According to the SARM paper summary below, what success rate does the method achieve on real-world T-shirt folding from a crumpled state?

» Document extract
=== Section Start ===
← Back to Paper List

SARM: Stage-Aware Reward Modeling for Long Horizon Robot Manipulation

Qianzhong Chen, Justin Yu, Mac Schwager, Pieter Abbeel, Fred Shentu, Philipp Wu
Stanford University, University of California, Berkeley
arXiv.org (2025)
MM RL

📝 Paper Summary

Robotic Manipulation Imitation Learning Reward Modeling
SARM introduces a hierarchical reward model that predicts task stages and fine-grained progress from video to filter and reweight noisy demonstrations for robust behavior cloning.
Core Problem
Robotic imitation learning for long-horizon, deformable object tasks struggles with inconsistent demonstration quality and the failure of simple frame-index labels to capture true progress.
Why it matters:
  • Large datasets often contain suboptimal or noisy trajectories from inexperienced operators, degrading policy performance
  • Standard progress metrics (like time elapsed) fail when task duration varies significantly, such as in folding clothes
  • Current Robot Behavior Models (RBMs) struggle to generalize beyond curated expert data in contact-rich settings
Concrete Example: In T-shirt folding, the flattening phase may take 10 seconds or 30 seconds depending on the initial crumple. A frame-based labeler would assign different progress values (e.g., 0.2 vs 0.8) to the exact same 'fully flattened' state based solely on time, confusing the policy.
Key Novelty
Stage-Aware Reward Modeling (SARM) + Reward-Aligned Behavior Cloning (RA-BC)
  • Decomposes reward prediction into two heads: a classifier for high-level semantic stages and a regressor for fine-grained progress within that stage
  • Derives consistent ground-truth labels from natural language subtask annotations rather than raw time indices
  • Uses the learned reward to reweight training data in Behavior Cloning, effectively filtering out non-progressing or noisy segments without needing explicit expert/non-expert labels
Architecture
Architecture Figure Figure 4
The dual-head architecture of the SARM reward model.
Evaluation Highlights
  • 83% success rate on real-world T-shirt folding from a flattened state (vs. 8% for vanilla Behavior Cloning)
  • 67% success rate on real-world T-shirt folding from a crumpled state (vs. 0% for vanilla Behavior Cloning)
  • Outperforms VLM-based reward models (LIV, ReWiND) in correlation with human progress ranking on unseen test data
Breakthrough Assessment
8/10
Demonstrates a massive performance jump (0% to 67%) on a very difficult real-world task (crumpled T-shirt folding) by addressing data quality, a critical but often overlooked factor in scaling robot learning.
×
=== Section End ===
» Dataset section
=== Section Start ===
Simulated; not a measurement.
{"formula": "Mg30NbVO32", "space_group": "P4/mmm", "property": "relaxed structure and formation energy", "method": {"name": "r²SCAN+U (U = 1 eV on V)", "program": "dft", "known_error": "On oxides and halides with a U in our tests, it missed measured formation enthalpies by 0.03 eV per atom and volumes by 1% on average. Its competing phases and elements may have used any of our builds. Put on one zero, their energies agreed within 0.13 meV per atom in nine of ten, but about one magnetic run in fifty ended in another state."}, "notes": ["A learned potential took the relaxation's first steps, and DFT finished it. No distortion of lower symmetry was looked for, except any that an order of spins or orbitals brings, so the crystal may be unstable against one.", "The hull is built from a list of measured and predicted phases of these elements, in the same method. Most of those were relaxed by a learned potential and then loosely by DFT, which in a few left the potential's cell as it was.", "The energies of the metals with a U, and of O₂, F₂ and Cl₂, each have a shift that is fitted to measured formation enthalpies.", "A label such as Mg1 counts that element's sites, in the structure's order.", "The formation energy is relative to hcp Mg, bcc Nb, V's fitted energy and O₂'s fitted energy.", "r²SCAN+U can choose the wrong magnetic order, or give one to a crystal that really has none."], "caution": "Some of these results are doubtful; see the notes after them.", "values": {"formation_energy_eV_per_atom": -2.947, "energy_above_hull_meV_per_atom": 50, "band_gap_eV": 1.46, "density_g_per_cm3": 3.8, "volume_Å3_per_atom": 9.45, "magnetic_order": "ferrimagnetic", "kind_of_order_is_decided_in_this_method": true, "net_moment_μB_per_formula_unit": 0.0, "dimensions_of_bonding": 3, "is_polar": false, "nearest_neighbours_Å": {"Mg–O": 2.01, "V–O": 2.14, "Nb–O": 2.22}, "neighbours": {"Mg1, Mg2 and Mg3": "6 O at 2.01 to 2.13 Å [MgO₆ octahedron]", "Mg4, Mg5, Mg6, Mg7 and Mg8": "6 O at 2.10 to 2.13 Å [MgO₆ octahedron, angles 87 to 95°]", "Nb": "6 O at 2.22 Å [NbO₆ octahedron]", "V": "6 O (4 at 2.14 and 2 at 2.15 Å) [VO₆ octahedron]", "O1 and O5": "5 Mg at 2.01 to 2.13 Å and 1 Nb at 2.22 Å", "O2 and O7": "5 Mg at 2.07 to 2.12 Å and 1 V at 2.14 to 2.15 Å", "O3, O4, O6 and O8": "6 Mg at 2.10 to 2.13 Å"}, "shortest_distances_of_other_pairs_Å": {"Mg–Mg": 2.97, "Mg–V": 2.97, "Mg–Nb": 3.01}, "lowest_mixture_of_other_formulas": [{"formula": "MgO", "space_group": "Fm-3m", "share_of_atoms": 0.915, "formation_energy_eV_per_atom": -3.047, "structure_is_from": "the Materials Project"}, {"formula": "Mg3Nb6O11", "space_group": "P-3m1", "share_of_atoms": 0.052, "formation_energy_eV_per_atom": -2.766, "structure_is_from": "the Materials Project"}, {"formula": "MgV2O4", "space_group": "I4_1/a", "share_of_atoms": 0.024, "formation_energy_eV_per_atom": -2.7, "structure_is_from": "the Materials Project"}, {"formula": "V", "share_of_atoms": 0.009}], "energy_above_that_mixture_meV_per_atom": 50}, "structure": {"cell": {"a": 8.457, "c": 8.454}, "sites": [["Mg", "1a", 0, 0, 0], ["Mg", "1c", 0.5, 0.5, 0], ["Mg", "2e", 0, 0.5, 0.5], ["Mg", "2f", 0, 0.5, 0], ["Mg", "4j", 0.2502, 0.2502, 0], ["Mg", "4k", 0.2515, 0.2515, 0.5], ["Mg", "8s", 0.252, 0, 0.248], ["Mg", "8t", 0.2497, 0.5, 0.2494], ["Nb", "1b", 0, 0, 0.5], ["V", "1d", 0.5, 0.5, 0.5], ["O", "2g", 0, 0, 0.2375], ["O", "2h", 0.5, 0.5, 0.2454], ["O", "4i", 0, 0.5, 0.2478], ["O", "4l", 0.2515, 0, 0], ["O", "4m", 0.2622, 0, 0.5], ["O", "4n", 0.25, 0.5, 0], ["O", "4o", 0.2469, 0.5, 0.5], ["O", "8r", 0.25, 0.25, 0.2503]], "relaxed_in": "r²SCAN+U (U = 1 eV on V)", "before_relaxation": {"source": "a calculated one from the Materials Project", "space_group": "P4/mmm", "cell": {"a": 8.568, "c": 8.565}, "sites": [["Mg", "1a", 0, 0, 0], ["Mg", "1c", 0.5, 0.5, 0], ["Mg", "2e", 0, 0.5, 0.5], ["Mg", "2f", 0, 0.5, 0], ["Mg", "4j", 0.2502, 0.2502, 0], ["Mg", "4k", 0.2513, 0.2513, 0.5], ["Mg", "8s", 0.2519, 0, 0.2483], ["Mg", "8t", 0.2495, 0.5, 0.2494], ["Nb", "1b", 0, 0, 0.5], ["V", "1d", 0.5, 0.5, 0.5], ["O", "2g", 0, 0, 0.2376], ["O", "2h", 0.5, 0.5, 0.245], ["O", "4i", 0, 0.5, 0.2481], ["O", "4l", 0.2514, 0, 0], ["O", "4m", 0.262, 0, 0.5], ["O", "4n", 0.25, 0.5, 0], ["O", "4o", 0.2464, 0.5, 0.5], ["O", "8r", 0.25, 0.25, 0.2504]]}}, "notes_on_the_results": {"notes": ["Through its 6 O, each Mg shares edges with 10 to 12 Mg, 0 to 1 Nb and 0 to 1 V, and corners with 2 to 6 Mg (Mg–O–Mg 175 to 180°), 0 to 2 Nb and 0 to 2 V. Through its 6 O, Nb shares edges with 12 Mg, and corners with 6 Mg. Through its 6 O, V shares edges with 12 Mg, and corners with 6 Mg.", "No other structure of this formula was found to lie lower.", "The lowest calculated mixture of competing phases rests on the fitted energy of V, with which that metal's compounds are usually off by 0.1 eV for each of its atoms, and seldom by over 0.3. Alloys and other metal-rich compounds of V are left out in r²SCAN+U, and one of them might lower the mixture.", "Occupations of the d shells' natural orbitals, out of 1 for each spin, with U = 1 eV on V: V, majority 0.99 × 3, 0.16 × 2 and minority 0.14, 0.13, 0.05 × 3.", "Whether the band gap is direct is left open, since the calculated cell is nearly 32 copies of a smaller one, whose bands it folds together.", "The crystal has moments on Nb, which has no U, and in our tests on such compounds the gap in r²SCAN+U was typically a third of HSE06's."]}, "run_times": {"relaxation_and_ground_state": ["The learned potential PET-OMat, first guess at the structure, which DFT may not use (64 atoms): 9 s on 4 vCPUs (Intel Xeon).", "r²SCAN+U single point, 11 runs (spin-polarised): from 23 s (64 atoms, 3×3×3 k-mesh, light settings) to 4.0 min (128 atoms, 8 k-points, light settings) on 4 vCPUs, summing to 19 min.", "r²SCAN+U single point (128 atoms, 75 k-points, spin-polarised): 6 s on one H100 GPU.", "r²SCAN+U relaxation (64 atoms, 3×3×3 k-mesh, spin-polarised, 5 steps): 6 s on one H100 GPU.", "r²SCAN+U single point (64 atoms, 3×3×3 k-mesh, light settings): 3.0 min on 4 vCPUs (AMD EPYC 7R32).", "r²SCAN+U single point (64 atoms, 3×3×3 k-mesh, light settings): 2.3 min on 16 vCPUs (AMD EPYC).", "r²SCAN+U single point with band energies, 2 runs (64 atoms, 150 k-points, spin-polarised): 5 s (bands at 18 k-points) and 6 s (bands at 53 k-points) on one H100 GPU.", "r²SCAN+U single point with band energies (64 atoms, 150 k-points, bands at 35 k-points, spin-polarised): 1.7 min on 16 vCPUs (Intel Xeon 6975P-C).", "Together these used 2.5 vCPU-hours and 23 s of an H100."]}}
=== Section End ===
» Output of the exercise
67%, compared with 0% for vanilla Behavior Cloning.